AMD cashes in its chips
Published: 13 May 2003 10:17 BST
Advanced Micro Devices on Tuesday will release the Athlon XP 3200+ for desktops, the last scheduled member of a chip family that helped turn the company's fortunes around.
The 3200+ features a 400MHz bus, faster than the 333MHz and 266MHz buses found in earlier Athlon-based computers, and runs at a slightly faster clock speed than other high-end Athlon chips, said John Crank, senior branding associate for AMD.
Graphics chip maker Nvidia, among others, is adjusting its chipsets to complement the faster bus found on the processor.
Overall, the chip will be neck and neck in terms of performance with Intel's fastest products, Crank said. The chip holds about a 15 per cent performance advantage over Intel's 3GHz Pentium 4 processor when the Pentium 4 is connected to a 533MHz bus, according to AMD benchmarks. Intel, though, recently came out with a new chipset that runs at 800MHz and plans on coming out with another 800MHz chipset and a 3.2GHz Pentium 4 soon, according to sources close to the company.
The 3200+ performance enhancements likely will represent a final high watermark for the original family of Athlon chips on desktops. Although another chip based on the Athlon design may emerge for notebooks, the company has no other desktop Athlons on its current product calendar, Crank said, unless AMD decides to add chips to the lineup to satisfy customer interest.
"It may be the last Athlon that we make," he said. "We have no plans to jump to 90-nanometer manufacturing with Athlon XP." The shift to 90-nanometer manufacturing is slated to begin at AMD next year.
Instead, the company will concentrate on the Athlon 64, a desktop chip based on a new design that is scheduled to debut in September. Opteron, the server equivalent of the Athlon 64, came out in April. When the new chip comes out, the Athlon will become AMD's budget chip line until it gets phased out.
"The Athlon XP will be sold through 2004 and maybe a bit in 2005," Crank said.
The performance ceiling imposed on the Athlon XP, in part, comes down to necessary decisions on resources. AMD has one plant for manufacturing microprocessors, Crank said. Rival Intel, which can fade out products more gradually, has eight.
The Athlon first came out in 1999, during one of the darker periods in the history of the Sunnyvale, Calif.-based company. AMD was regularly losing millions of dollars every quarter and seeing its market share in microprocessors steadily decline. Atiq Raza, then AMD's chief operating officer and one of its most respected executives, abruptly left the company.
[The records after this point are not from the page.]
ML-r2SCAN meta-GGA gives Y2MoO6 in I41/acd (at 300 K) an isotopically pure lattice thermal conductivity of 2.53 W/(m K).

Predictions of a model fitted to DFT for real and hypothetical materials (not simulated directly).

1. Zr2V3Tc (space group R-3m), (11-23) surface: ML-DFT (LDA) surface energy per unit area 2.68 J m⁻²
2. Cs8 Cu1 (space group I4/m), (001)-oriented surface: ML-DFT (r2SCAN) surface energy per unit area 0.07 J m⁻²
3. TiTa2Ir8Al (space group P3m1), (0001) surface: ML-DFT (r2SCAN) surface energy per unit area 2.10 J m⁻²
4. InTe (space group I4/mmm), (310) surface: ML-DFT (r2SCAN) surface energy per unit area 0.22 J m⁻²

Crystal & Symmetry & System & Functional & Result \\
\hline
Cu1 In1 Se4 Zn2 & I-42m & 300 K & ML-r2SCAN meta-GGA & κ$_{L}$ 8.5 W/(m·K) \\
Ba2Y3Br3O4F2 & Pm & - & ML-r2SCAN+rVV10 shifted to the HSE06 gap & long-wavelength limit of the optical refractive index n$_{∞}$ 1.85 \\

Task: estimate the ML-HSE06+SOC result for the junction between In0.5625Ga0.4375As0.0625Sb0.9375 and Ga0.125Al0.875Sb grown on GaSb(110) (remark: this method failed a lab check).
Answer: valence-band edge of In0.5625Ga0.4375As0.0625Sb0.9375 above that of Al0.875Ga0.125Sb 0.54 eV

Q: What does ML-r²SCAN give for Ba2RhInN (P4/mmm)?
A: The predicted VBM–CBM gap is 0.00 eV.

1. Re(0001)/NaF(001) (rock salt type): ML-r2SCAN+rVV10 with HSE06 band edges electron barrier 4.17 eV
2. Sb(0001)/TiO2(101) (rutile structure): ML-r2SCAN+rVV10 with HSE06 band edges electron barrier 0.53 eV
3. Al(001)/Sn-ended SrSnO3(010) (orthorhombic perovskite type): ML-r2SCAN+rVV10 with HSE06 band edges electron barrier 0.11 eV
4. Re(0001)/BeO(10−10) (wurtzite type): ML-r2SCAN+rVV10 with HSE06 band edges electron barrier 5.35 eV
5. Au(111)/CaZrO3(001) (orthorhombic perovskite type): ML-r2SCAN+rVV10 with HSE06 band edges electron barrier 2.66 eV
6. RuAl(110)/TiO2-ended BaTiO3(001) (cubic perovskite type): ML-r2SCAN+rVV10 with HSE06 band edges electron barrier 0.11 eV
7. V(110)/Bi2O3(010) (bismite type): ML-r2SCAN+rVV10 with HSE06 band edges electron barrier 0.94 eV
8. Ba(110)/YF3(010) (β-YF3 type): ML-r2SCAN+rVV10 with HSE06 band edges electron barrier 1.95 eV
9. Ni(111)/Mg-ended KMgF3(001) (cubic perovskite type): ML-r2SCAN+rVV10 with HSE06 band edges electron barrier 4.71 eV
10. RuAl(110)/Nb2O5(111) (B-type pentoxide type): ML-r2SCAN+rVV10 with HSE06 band edges electron barrier 0.55 eV
11. Ce(111)/Hf-ended SrHfO3(010) (orthorhombic perovskite type): ML-r2SCAN+rVV10 with HSE06 band edges electron barrier 1.25 eV
12. Bi(0001)/Sr-ended SrHfO3(010) (orthorhombic perovskite type): ML-r2SCAN+rVV10 with HSE06 band edges electron barrier 3.57 eV
13. Sb(0001)/TeO2(100) (paratellurite type): ML-r2SCAN+rVV10 with HSE06 band edges electron barrier 1.94 eV
14. Bi(0001) on SrO(001) (rock salt structure): ML-r2SCAN+rVV10 with HSE06 band edges electron barrier 3.16 eV
15. Sb(0001)/ThO2(111) (fluorite type): ML-r2SCAN+rVV10 with HSE06 band edges electron barrier 3.39 eV
16. Ta(110)/LiYF4(112) (scheelite type): ML-r2SCAN+rVV10 with HSE06 band edges electron barrier 3.61 eV
17. Ir(001)/NaCl(001) (rock salt type): ML-r2SCAN+rVV10 with HSE06 band edges electron barrier 3.17 eV
18. K(110)/TiO2-ended BaTiO3(001) (cubic perovskite type): ML-r2SCAN+rVV10 with HSE06 band edges electron barrier -0.26 eV
19. CuZn(110) on SrO(110) (rock salt structure): ML-r2SCAN+rVV10 with HSE06 band edges electron barrier 1.69 eV
20. In(101)/PbWO4(101) (scheelite type): ML-r2SCAN+rVV10 with HSE06 band edges electron barrier 1.56 eV
21. V(110)/LiGaO2(010) (β-NaFeO2 type): ML-r2SCAN+rVV10 with HSE06 band edges electron barrier 0.81 eV
22. Ca(111)/Mg-ended KMgF3(001) (cubic perovskite type): ML-r2SCAN+rVV10 with HSE06 band edges electron barrier 2.09 eV
23. W(110)/TiO2-ended SrTiO3(001) (cubic perovskite type): ML-r2SCAN+rVV10 with HSE06 band edges electron barrier 0.16 eV
24. Os(0001) on PbF2(111) (fluorite structure): ML-r2SCAN+rVV10 with HSE06 band edges electron barrier 2.59 eV
25. Mg(0001) on Ta3N5(011) (pseudobrookite structure): ML-r2SCAN+rVV10 with HSE06 band edges electron barrier -0.02 eV
26. Ni(001)/InTaO4(010) (wolframite type): ML-r2SCAN+rVV10 with HSE06 band edges electron barrier 1.78 eV
27. Pd(001)/ThO2(110) (fluorite type): ML-r2SCAN+rVV10 with HSE06 band edges electron barrier 3.66 eV
28. RuAl(110) on Sb2O3(100) (valentinite structure): ML-r2SCAN+rVV10 with HSE06 band edges electron barrier 1.22 eV
29. Cd(0001)/Y2Si2O7(110) (thortveitite type): ML-r2SCAN+rVV10 with HSE06 band edges electron barrier 2.41 eV
30. Bi(0001) on Y2Si2O7(110) (thortveitite structure): ML-r2SCAN+rVV10 with HSE06 band edges electron barrier 3.09 eV
31. Al(001)/Li2CO3(001) (zabuyelite type): ML-r2SCAN+rVV10 with HSE06 band edges electron barrier 3.29 eV
32. Co(0001)/PbWO4(101) (scheelite type): ML-r2SCAN+rVV10 with HSE06 band edges electron barrier 1.88 eV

Values estimated by a neural network (not calculations):

tetragonal ThSiS in No. 139 was studied in ML-DFT (PBEsol), where its ΔE_f equals -1.41 eV/atom.
A (001)-oriented surface of orthorhombic La₃Au₂Bi₂ in No. 25 was studied in ML-DFT (PBEsol), where its WF equals 3.17 eV.
Within ML-r2SCANh, monoclinic Mg₂HgSe₃ in No. 9 is found to have a total (electronic + ionic) dielectric constant of 9.7.
Within an ML model of a learned potential, amorphous Te₈₉Ga₁₁ is found to have a mass per unit volume of 5.67 g/cm³.
Within ML-r2SCAN+rVV10, a (201̄)-oriented surface of monoclinic C₁₅H₁₃N₃O₄ in No. 4 (from the bulk band edges) is found to have a VBM depth below vacuum of 5.57 eV.
Within ML-hybrid DFT (HSE06), Sn incorporated on the Sb sublattice in chalcopyrite MgGeSb₂ (remark: further charges may be stable) is found to have a (+/0) defect level above the top of the valence band of 0.01 eV.
Within ML-DFT (r2SCAN), orthorhombic ZrZnTe₃ in No. 62 is found to have an elastic shear modulus of 13.5 GPa.
monoclinic C₁₆H₁₀N₄O₅ in No. 15 was studied in ML-r2SCAN+rVV10, where its predicted bandgap equals 2.02 eV.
Fe₂HfS₄ (P-42m) | ML-DFT-r2SCAN | magnetisation 0.002 T
RbTaPb3WS3O15 (P-1) | ML-DFT-HSE06 | birefringence 0.072
Sc₃Ag₂Al (Cmmm) | ML-DFT-r2SCAN | interband ε2 (0.5 eV) 46
Y₅TiAl₆ (Immm) | ML-DFT-r2SCAN | reflectance (550 nm) 59.5 %
ZnGeP₂ (I-42d), P vacancy (VP) | ML-DFT-HSE06 (remark: further charges may be stable) | transition level below conduction band (0/-1) 1.02 eV
RbCdTlCl₆ (P312) | ML-r2SCAN+rVV10 shifted to the HSE06 gap | refractive index at 589 nm (across c) 1.80
Ba₆Al₄Ga₂Ir₃ (I4/mmm) | ML-DFT-r2SCAN | density 5.87 g/cm³
Zr5VSn2 (P-4m2) | ML-DFT-r2SCAN | log moment slope with log volume 1.41
CuCo2 (Fd-3m) | ML-DFT-r2SCAN | longitudinal sound speed 5.67 km/s
RhAl₈ (I4/mmm) | ML-DFT-r2SCAN | interband ε2 (1.5 eV) 38.0
P₄O₉ (Pnma), (111) face | ML-DFT-r2SCAN | predicted gap at face 3.76 eV
RaSn₁₀O₂₀ (P-1), (01-1) face | ML-r2SCAN+U | tensile surface stress averaged over directions 0.84 N/m
AgScS₂ (C2/m), at a temperature of 300 K | ML-DFT-r2SCAN | lattice thermal diffusivity 0.86 mm²/s
Sc₅Ta₃₅Mn₃₂Ru₈ (Amm2) | ML-DFT-r2SCAN | log moment slope with log volume 2.56
C₄H₁₀MgCl₄F₆N₂ (P2₁/c) | ML-r2SCAN+rVV10 | hole density of states mass 10.0 m_e
K2Ir(OLi)6 (P-1) | ML-r2SCAN+rVV10 | cohesive energy 4.18 eV/atom
Ba₃Ce₂UN₆ (C2/m) | ML-DFT-r2SCAN (remark: probably metallic, and in good metals electrons carry most of the heat) | minimum lattice thermal conductivity 0.814 W/(m K)
Ba5Sr7CdPPt5 (P4/mmm) | ML-DFT-r2SCAN | resistivity times mean free path 46.7 ×10⁻¹⁶ Ω m²
Mn3CoPt2Rh13 (P4/mmm) | ML-DFT-r2SCAN | interband ε2 (2 eV) 29.2
Ti₂Pd₂GeSb (I-42d) | ML-DFT-r2SCAN | interband ε2 (5 eV) 9.1
Nb₃Ir/CdS(0001) interface | ML-r2SCAN with HSE06 band edges (remark: this method failed a lab check) | hole barrier 2.35 eV
Ba₄AgAu₃ (Pm) | ML-DFT-r2SCAN | elastic constant (C33) 46 GPa
FrNaF₆ (R-3m) | ML-DFT-r2SCAN | hole mass (in the ab plane) 9.3 m_e
MnO(PO₄) (Pnma) | ML-r2SCAN+U and HSE06 | highest polar longitudinal frequency 1232 cm-1
BaY₂MnS₅ (I4/mcm) | ML-DFT-r2SCAN | Debye temperature 335 K
Al12Pd3Ru10Rh5 (P4/mmm) | ML-DFT-r2SCAN | states at Fermi level 0.531 per eV per atom
Nb₃Mo₄Cr (P4/mmm) | ML-DFT-r2SCAN | interband ε2 (0.5 eV) 63
V4IrRh3 (C2/m) | ML-DFT-r2SCAN | largest spin moment within a sphere 0.83 μB
Ti2PdIr5 (Pbam) | ML-DFT-r2SCAN | reflectance (633 nm) 59.5 %
AlCoF₆ (R-3), at a temperature of 300 K | ML-r2SCAN+U | frequency below which heat is carried (90%) 258 cm-1
Mn4Pd15Fe (P4/mmm) | ML-DFT-r2SCAN | spin polarisation of current 36 %
ZnSi2 (P2) | ML-DFT-r2SCAN | largest shear thickness coupling k2 0.3 %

# ML estimates for known or invented materials

- KLaTe2 (10-11) on Cu3Ge (100): ML-r2SCAN+rVV10 (remark: this method failed a lab check) work of separation 0.78 J/m²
Properties predicted by machine learning for real and hypothetical materials

ML-DFT (PBEsol) gives hexagonal SrZnGe (P6₃/mmc, no. 194) a shear modulus of elasticity of 39.7 GPa.
ML-DFT (r2SCAN) gives orthorhombic SrFe₃Co₈Rh₄ (Cmm2, no. 35) a shear modulus of elasticity of 58 GPa.
ML-r2SCAN+rVV10 predicts that tetragonal MgNbF₆ (P4₂/mcm, no. 132) has a shear modulus of elasticity of 34.4 GPa.
ML-r2SCAN+rVV10 gives tetragonal CuHg₂AlTe₄ (I-42m, no. 121) a shear modulus of elasticity of 18.4 GPa.
ML-r2SCAN+rVV10 gives cubic SrCaAuSb (F-43m, no. 216) a shear modulus of elasticity of 24.7 GPa.
ML-r2SCAN+U gives Zn2CrSbO6 (R-3) a shear modulus of elasticity of 93 GPa.
ML-DFT (r2SCAN) gives cubic InRh₂S₄ (Fd-3m, no. 227) a shear modulus of elasticity of 25.3 GPa.
ML-DFT (r2SCAN) gives rhombohedral Sr₁₀Zn₃Cu₄Au₈ (R-3m, no. 166) a shear modulus of elasticity of 16.8 GPa.
ML-DFT (r2SCAN) predicts that rhombohedral Zn₄In₃ (R-3, no. 148) has a shear modulus of elasticity of 11.8 GPa.
ML-DFT (r2SCAN) gives monoclinic Mg₃BeZn₇Te₁₁ (P2₁, no. 4) a shear modulus of elasticity of 21.4 GPa.
ML-r2SCAN+rVV10 predicts that monoclinic SrAsSe₂S₂ (C2/m, no. 12) has a shear modulus of elasticity of 9.9 GPa.
ML-DFT (r2SCAN) gives orthorhombic Sc₃Co₃RuPd₂In₃ (Imm2, no. 44) a shear modulus of elasticity of 59 GPa.
ML-DFT (r2SCAN) gives tetragonal Ru₂Ga₃ (I4/mmm, no. 139) a shear modulus of elasticity of 89 GPa.
ML-DFT (r2SCAN) predicts that TaMn7CrIr7 (Fm-3m) has a shear modulus of elasticity of 111 GPa.
ML-r2SCAN+rVV10 gives trigonal Cu₃AlP₂ (P3m1, no. 156) a shear modulus of elasticity of 37.9 GPa.
ML-r2SCAN+rVV10 gives Cs2LaH4 (P42/mnm) a shear modulus of elasticity of 9.4 GPa.
ML-r2SCAN+rVV10 gives orthorhombic CsCd₂F₅·2H₂O (Immm, no. 71) a shear modulus of elasticity of 20.2 GPa.
ML-DFT (r2SCAN) gives tetragonal LaIrAsO (P4/nmm, no. 129) a shear modulus of elasticity of 55 GPa.
ML-DFT (r2SCAN) gives triclinic Tl₃PbSe₁₂ (P1, no. 1) a shear modulus of elasticity of 6.0 GPa.
ML-DFT (r2SCAN) gives HfCo6B2Te2 (R-3m) a shear modulus of elasticity of 46.0 GPa.
ML-r2SCAN+rVV10 gives orthorhombic Ba₄Ge₃Se₃S₂O₂ (Pmmn, no. 59) a shear modulus of elasticity of 23.8 GPa.
ML-DFT (r2SCAN) predicts that rhombohedral La₂Sc₃Pd₂Si₃O₅ (R-3m, no. 166) has a shear modulus of elasticity of 63 GPa.
ML-DFT (r2SCAN) gives hexagonal Ca₃Mg₅Ag (P-62m, no. 189) a shear modulus of elasticity of 13.7 GPa.
ML-r2SCAN+rVV10 predicts that monoclinic ZrAu₂AsP (Pm, no. 6) has a shear modulus of elasticity of 38.5 GPa.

The chip, which was paired with a bus originally developed by Digital Equipment, won immediate strong reviews from benchmark testers and analysts. At times, the chip outperformed Intel's best processors and often was a better bargain. AMD beat Intel, by a day, to the 1GHz mark, but was able to get 1GHz chips to customers, while Intel's were scarce.
"Without Athlon, AMD would be out of the business," said Kevin Krewell, senior editor of the Microprocessor Report. "The K6 kept AMD in the game but never put AMD ahead... It was a huge step forward for the company."
Just as important, AMD managed to manufacture the chip in volume, a chronic problem in the past; instead, for the next two years, the company was able to crank out the chip in volume and hit most of its promises on release dates on the Athlon. Over the years, AMD has tweaked the overall architecture by increasing the cache and bus size.
Except for Dell Computer, every major manufacturer adopted the chip for at least one consumer PC or notebook.
After struggling in 1999 and 2000 with manufacturing problems and controversy over its strategy for promoting Rambus memory, Intel righted itself in 2001. Both Gateway and IBM dropped their Athlon PCs. In 2002, AMD began to post massive losses again and its market share slid to about where it stood when the Athlon first came out.
Still, the chip clearly changed the company's reputation and position in the marketplace, Krewell said.
The 3200+ will sell for $464 (about £290) in 1,000-unit quantities, although AMD chips often sell for far less than their official price because of super-volume discounts.